At the 32nd Dubrovnik Economics Conference in Croatia, two top central bank officials publicly clashed over the future of stablecoins, exposing a deep divide between the United States and the United Kingdom on digital money.
Federal Reserve Governor Christopher Waller argued that dollar-backed stablecoins are a harmless payment innovation that could extend the reach of U.S. monetary policy abroad. He dismissed the idea that they pose an inherent threat, framing them instead as a source of much-needed competition in the payments sector. “I’ve always just looked at stablecoins as a payment instrument; there’s nothing evil about it, nothing dangerous about it,” Waller said. He further suggested that banks’ heavy lobbying against stablecoins proves how seriously incumbents view the threat.
Bank of England policymaker Megan Greene offered a starkly contrasting view. She predicted that tokenized bank deposits—not stablecoins—will become the dominant form of digital money. “I think tokenised deposits are probably going to take over from stablecoins and five years from now, I suspect we might wonder why we were talking about stablecoins,” Greene stated. She likened the competition to a race between a tortoise (CBDCs), a hare (stablecoins), and a rhino (tokenized deposits), betting on the rhino. Greene raised concerns that stablecoins drain funding from commercial lenders, could blunt monetary policy transmission, and face unresolved regulatory and financial stability risks.
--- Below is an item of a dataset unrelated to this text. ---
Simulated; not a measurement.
{"fragment": "cyclo[CH2CH2CH2CHCH]", "formula": "C5H8", "face": "Al₃Sc(111)", "about": "Part of a network of reactions for the thermal atomic layer deposition of Al3Sc on itself. The slab was cut from the crystal at rev-vdW-DF2's lattice (a = 4.094 Å), and is 7.3 Å thick, with its lowest 50% of atoms held and Al and Sc outermost. In rev-vdW-DF2 it had the lowest surface energy of 9 endings of 5 low-index faces that aren't polar, each in its smallest cell, at chemical potentials midway between those of the film's equilibria with its two neighbouring solids. In rev-vdW-DF2's tests of this slab with Cl, CO and an adatom, a finer k-mesh than the energies' moved an energy of adsorption by up to 0.03 eV (2.3%), a wider cell (where the site was the same) by 0.04 eV (2.8%), and more held layers by 0.11 eV (7.6%), where the percentages are of those energies' mean size.", "method": "Plane-wave PAW DFT. rev-vdW-DF2 made the structures and vibrations, from starts that learned potentials proposed, and r²SCAN+rVV10, optB88-vdW and RPBE are single points on those structures. optB88-vdW is close kin to rev-vdW-DF2, so their agreement shows little, and RPBE has no dispersion, so it binds large fragments too weakly. A star marks what is adsorbed. Each fragment is alone in its cell on a clean face, where a film that grows is crowded and rough. Energies are electronic, with no zero-point energy unless they say so. The slab is Al48Sc16, with its lowest 32 atoms held, in a cell of 1.16 nm² by 25 Å, with a dipole correction. Its k-mesh is 2×2 shifted for structures and 3×3 shifted for energies, which are extrapolated from a Gaussian smearing of 0.2 eV. Each energy had a search for lower electronic states. rev-vdW-DF2's also tested for a magnet, and the other methods have spin only where it found one. Free molecules and solids were relaxed in rev-vdW-DF2 too, in cells and meshes of their own, and each method has one cutoff for them and the slab. Atoms count as bonded within 1.22 times the sum of their covalent radii plus 0.1 Å, and hollows of different stacking aren't told apart.", "search": "The learned potential PET-MAD relaxed 112 starts, which were made by docking it at random sites. It then tried 96 changes to the lowest. Another learned potential relaxed 144 more starts. DFT relaxed 5 of the proposed structures.", "known_errors": ["Against 9 binding energies of H, O and small molecules on Ru, Rh and Ir, derived from measurements, the mean absolute error was 0.33 eV (29% of the mean size) in rev-vdW-DF2, 0.49 (43%) in r²SCAN+rVV10, 0.33 (29%) in optB88-vdW and 0.29 (25%) in RPBE. In rev-vdW-DF2, all of them were too strong. RPBE's error is mostly that of NH₃ and two alkanes, which it binds too weakly or not at all. In rev-vdW-DF2, 7 differences between them of over 0.2 eV (0.61 on average) were 25% off, and 100% had the right sign. So rev-vdW-DF2 missed our pass mark (0.2 eV and 25%, with differences under 50% off and 85% right in sign). Trends between faces are barely tested. No measured case had a halogen, a precursor or a large ligand, or was on Mo or a compound.", "A random 75 early fragments were searched again, about three times as hard and from another seed. In rev-vdW-DF2 that found a state over 0.1 eV lower (3% of a mean formation energy) in 6 of them, by at most 0.8 eV. The larger ones among them had had about 50 to 65 starts on PET-MAD, where later ones have 112."], "adsorption_energy_eV": {"reaction": "cyclo[CH2CH2CH2CHCH](g) → cyclo[CH2CH2CH2CHCH]*", "rev-vdW-DF2": -0.85, "r²SCAN+rVV10": -0.96, "optB88-vdW": -0.87, "RPBE": 0.22, "range": "1.18 eV, 163% of their mean size (0.11 eV without RPBE)", "signs": "differ"}, "formation_energy_eV": {"reaction": "5 CH4(g) → cyclo[CH2CH2CH2CHCH]* + 6 H2(g)", "rev-vdW-DF2": 3.95, "r²SCAN+rVV10": 4.46, "optB88-vdW": 3.93, "RPBE": 5.59, "range": "1.66 eV, 37% of their mean size (0.53 eV without RPBE)", "signs": "agree"}, "desorption": {"about": "Whole, by detailed balance with an ideal gas, assuming that every collision sticks with no barrier, on 15 sites a nm². It may react sooner. The adsorbate's atoms vibrate harmonically on a rigid slab, with imaginary modes and those under 50 cm⁻¹ raised to that, which understates the entropy of what is loosely bound.", "°C": [200, 300, 400], "rev-vdW-DF2_zero_point_change_on_adsorbing_eV": -0.0, "free_energy_of_adsorption_at_10_Pa_eV": {"rev-vdW-DF2": [0.48, 0.76, 1.03], "r²SCAN+rVV10": [0.37, 0.65, 0.92], "optB88-vdW": [0.47, 0.74, 1.02]}, "log10_rate_constant_per_s": {"rev-vdW-DF2": [9.1, 10.6, 11.6], "r²SCAN+rVV10": [8.0, 9.6, 10.8], "optB88-vdW": [9.0, 10.5, 11.5], "range": [1.1, 1.0, 0.8]}, "unbound_at_this_structure_or_too_weakly_bound_for_a_rate_in": ["RPBE"]}, "in_rev-vdW-DF2": {"bonded": "C to 1 Al and 1 Sc (×2); H to 1 Sc (×2)", "bonds_to_the_slab_Å": {"C1–Al(s)": [2.12], "C1–Sc(s)": [2.37], "H2–Sc(s)": [2.29], "C3–Al(s)": [2.12], "C3–Sc(s)": [2.38], "H4–Sc(s)": [2.29]}, "own_bonds_Å": {"C1–C3": 1.57, "C3–C5": 1.55, "C5–C8": 1.53, "C1–C11": 1.55, "C8–C11": 1.53}, "bader_charge_e": -1.42, "bader_charges_e": {"C1": -0.7, "C3": -0.7, "C5": 0.05, "C8": 0.04, "C11": 0.05}, "work_function_eV": {"clean": 4.43, "with_it": 3.95}, "d_band_centre_of_the_bonded_atoms_when_clean_eV": 1.95, "largest_move_of_a_slab_atom_Å": 0.23, "wavenumbers_cm-1": "61 76 123 203 205 244 338 434 554 622 805 839 852 894 915 949 992 995 1013 1014 1135 1160 1208 1259 1265 1282 1295 1308 1424 1432 1441 2713 2722 2910 2912 2937 2986 2988 2993", "poses_and_their_eV_above_it_on_the_structures_mesh": [["C to 1 Al and 1 Sc (×2); H to 1 Sc (×2)", 0.0], ["C to 1 Al and 1 Sc (×2); C to 1 Sc; H to 1 Sc", 0.05], ["no bond to the slab", 0.08]], "structure_Å": "C1 0.00 0.00 1.70; H2 -1.09 0.18 1.88; C3 0.79 1.36 1.70; H4 0.08 2.21 1.88; C5 1.69 1.31 2.96; H6 1.86 2.32 3.38; H7 2.68 0.89 2.72; C8 0.95 0.36 3.91; H9 1.59 -0.01 4.73; H10 0.08 0.86 4.36; C11 0.49 -0.76 2.96; H12 -0.29 -1.41 3.37; H13 1.35 -1.41 2.72; Sc(s) -0.82 1.38 -0.04; Al(s) 0.50 -1.20 0.02; Al(s) 2.07 1.52 0.02"}, "run_times": ["a search for a fragment's poses with the learned potential PET-MAD (77 atoms): 730 s on 16 vCPUs (Intel Xeon).", "relaxations with a learned potential, and not DFT (77 atoms): 22 s on one shared H100.", "rev-vdW-DF2 relaxation of a slab, 6 runs (64 to 77 atoms): 17 to 196 s each on 16 vCPUs (AMD EPYC, Intel Xeon).", "rev-vdW-DF2 single point on a slab, with a search for lower electronic states, 4 runs (64 to 77 atoms): 14 to 185 s each on 16 vCPUs (AMD EPYC).", "r²SCAN+rVV10 single point on a slab, with a search for lower electronic states, 2 runs (64 to 77 atoms): 59 to 154 s each on 16 vCPUs (AMD EPYC).", "optB88-vdW single point on a slab, with a search for lower electronic states, 2 runs (64 to 77 atoms): 23 to 41 s each on 16 vCPUs (AMD EPYC, Intel Xeon).", "RPBE single point on a slab, with a search for lower electronic states, 2 runs (64 to 77 atoms): 12 to 35 s each on 16 vCPUs (AMD EPYC).", "rev-vdW-DF2 force constants of an adsorbate by finite differences in the DFT code, 3 runs (77 atoms): 203 to 375 s each on 16 vCPUs (AMD EPYC)."]}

The split mirrors a wider standoff between the Fed and the BoE. BoE Governor Andrew Bailey recently warned of a likely “coming wrestle” with Washington over cross-border stablecoin oversight, while Deputy Governor Sarah Breeden is reviewing proposed limits on pound-backed stablecoins after industry pushback. Meanwhile, U.S. lawmakers continue to debate the Digital Asset Market Clarity Act, with Senator Cynthia Lummis warning that inaction could let China take the lead.